7/14/2009 8:42 AM
Recent survey by eweek suggest that despite Windows 7 being technically better than Vista, 6 of 10 will skip the upgrade. The question becomes will the wave of Vista to Windows 7 upgrades expected be enough to sustain Microsoft while the PR machine is put in place? I suspect not.
It seems that Microsoft has been making numerous strategy blunders in the Ballmer era. I suspect there are going to be lots of late nights for the new Windows 7 Czar as he tries to fix from appearances, a very poor marketing strategy and plan. Mary Jo Foley has reported about the in-fighting between the Gates and Ballmer factions within the corporation and it appears the Ballmer factions have won, but maybe not what they had hoped for.

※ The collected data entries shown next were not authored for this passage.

Computed values

## tetragonal Cr4Ga (#87)
r2SCAN meta-GGA results
bulk modulus: 240 GPa

## triclinic Hf2PdS6 (#2)
rev-vdW-DF2 results
remark: doubtful
electron effective mass: 0.43 electron masses

## cubic TaMn4Au (#216)
TM results
formation energy: 0.0 eV per atom

## monoclinic C2H6N4O2 (#14)
r2SCAN+rVV10 results
hole mass (harmonic mean over directions): 3.789 m_e

## triclinic Al3SiCP2N (#1)
MACE-MPA-0 (machine-learned potential) results
shear modulus (Hill average): 51.56 GPa
Young's modulus (Hill average): 133.6 GPa
highest zone-centre vibration of the computed cell: 627.8 cm⁻¹
energy relative to the Pm order with 62% unlike pairs: 95.46 meV/atom
Poisson's ratio (Hill average): 0.295
Vickers hardness (empirical estimate): 7.785 GPa

## Am (I4/mmm)
DFT (PBEsol) results
remark: doubtful
volume: 23 Å³ per atom
observed: Am (Fm-3m): volume = 29.30 Å³/atom (diffraction)

## TiRhCoZn (F-43m)
SevenNet-0 (machine-learned potential) results
longitudinal speed of sound in a polycrystal: 5.035 km/s
transverse speed of sound in a polycrystal: 1.923 km/s
elastic Debye temperature: 273.3 K

## rhombohedral ZrMnZn3Hg (#160), +2.4% uniaxial strain along [0001]
DFT (PBEsol) results
lattice constant a: 4.990 Å
lattice constant c: 13.33 Å
density: 9.407 g/cm³
mean distance to the nearest neighbour: 2.643 Å
shortest distance from Hg to its first shell of neighbours: 2.626 Å
longest distance from Hg to its first shell of neighbours: 3.005 Å

## hexagonal ordered BBr1.5I1.5 (#174), at 1 GPa
DFT-LDA results
calculated band gap: 2.2 eV

## tetragonal Ca5Au4Mg (#123), -2.4% uniaxial strain along [001]
SevenNet-0 (machine-learned potential) results
volume: 25 Å³ per atom

## orthorhombic thiophosphoryl fluoride (#31), at 4 GPa
rev-vdW-DF2 results
hole mass (harmonic mean over directions): 1.558 m_e

## cinnabar-type cadmium telluride
SCAN+rVV10 results
volume: 31 Å³ per atom
observed: CdTe (F-43m): volume = 34.01 Å³/atom (diffraction)

## orthorhombic trinickel aluminide (#65)
HSE06 hybrid DFT results
remark: doubtful: it includes the strain energy of another functional's geometry
formation energy: -0.3 eV per atom
observed: Ni3Al (L1_2, Pm-3m): formation enthalpy = -37.5 kcal/mol

## orthorhombic aluminum arsenate (#20), -2% biaxial strain in the (001) plane
HLE16 results
hole mass (harmonic mean over directions): 3.444 m_e

## monoclinic UIr (#14), +1.5% uniaxial strain along [010]
CHGNet 0.3.0 (machine-learned potential) results
volume: 20 Å³ per atom
observed: unstrained UIr (P21): volume = 20.57 Å³/atom (diffraction)

## tetragonal MnV5Cr2 (#139)
DFT (PBEsol) results
bulk modulus: 233 GPa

During the OS/2 development days a similar battle and conditions existed within IBM. So busy trying to protect their existing turf, in true Innovators Dilemma fashion, the shut off all discussion and disconfirming messages that what they were developing was not where the market was going. The end result Microsoft ate IBM's lunch, had them pick up the tab, open the door and pay for the Limo ride home. Google appears to have read the playbook rather well and appears to be on the verge of eating Microsoft's lunch from the bottom up also.
As Microsoft scrambles to field the AZURE Cloud Computing model and lock in Enterprise Class customers, they've been slowly abandoning the small business and departmental computing that provides them the annuity revenue stream. What happen when they've pushed everyone to the Cloud? Does the desktop OS and applications become obsolete? If so then Linux and Chrome appliances become very attractive devices for the mass market.
Couple that with the increasing complexity of maintaining a desktop caused by code and feature bloat, Microsoft maybe planting the seeds for its own destruction in the 201X era. One wonders if becoming a super ASP via AZURE be a viable business model in the future? Microsoft strategist must think so as they've been investing serious capital to build out massive data centers around the globe.
The big question becomes will these strategies and conditions create the perfect storm as was apparent at IBM in the 80s? What this means for ISVs is to seriously consider how strongly they will exploit Microsoft technology in the future?
Currently, Microsoft is putting great emphasis and reliance on the Microsoft Partner Channel, the question becomes as they continue to tweak their partner model will it encourage to push away partners. From a very un-scientific survey I conducted this year many ISVs, even those who are quoted as saying "We've drink the Kool-aid", are preparing or executing a dual technology strategy; MS and Google, MS and IBM, MS and Linux, etc. What this suggest is that the Partner community is starting to question MS strategy. No a good sign when most of your sales force are not in your company.
Does it mean an end to Microsoft? Most likely not. However, the MS juggernaut appears to be stumbling under its own size similar to how IBM shot itself in the foot, right down to the DoJ case they allowed to endure and distract the corporation for so long. While internally Microsoft prides itself for changing and adapting all the time. However, the truth of the matter only the technology and markets they've gone after has been changing. This strategy change maybe the first time they've really had to seriously confront real change to the corporation itself. In the following few quarters after Windows 7 availability we'll see if these strategies prove out for Redmond.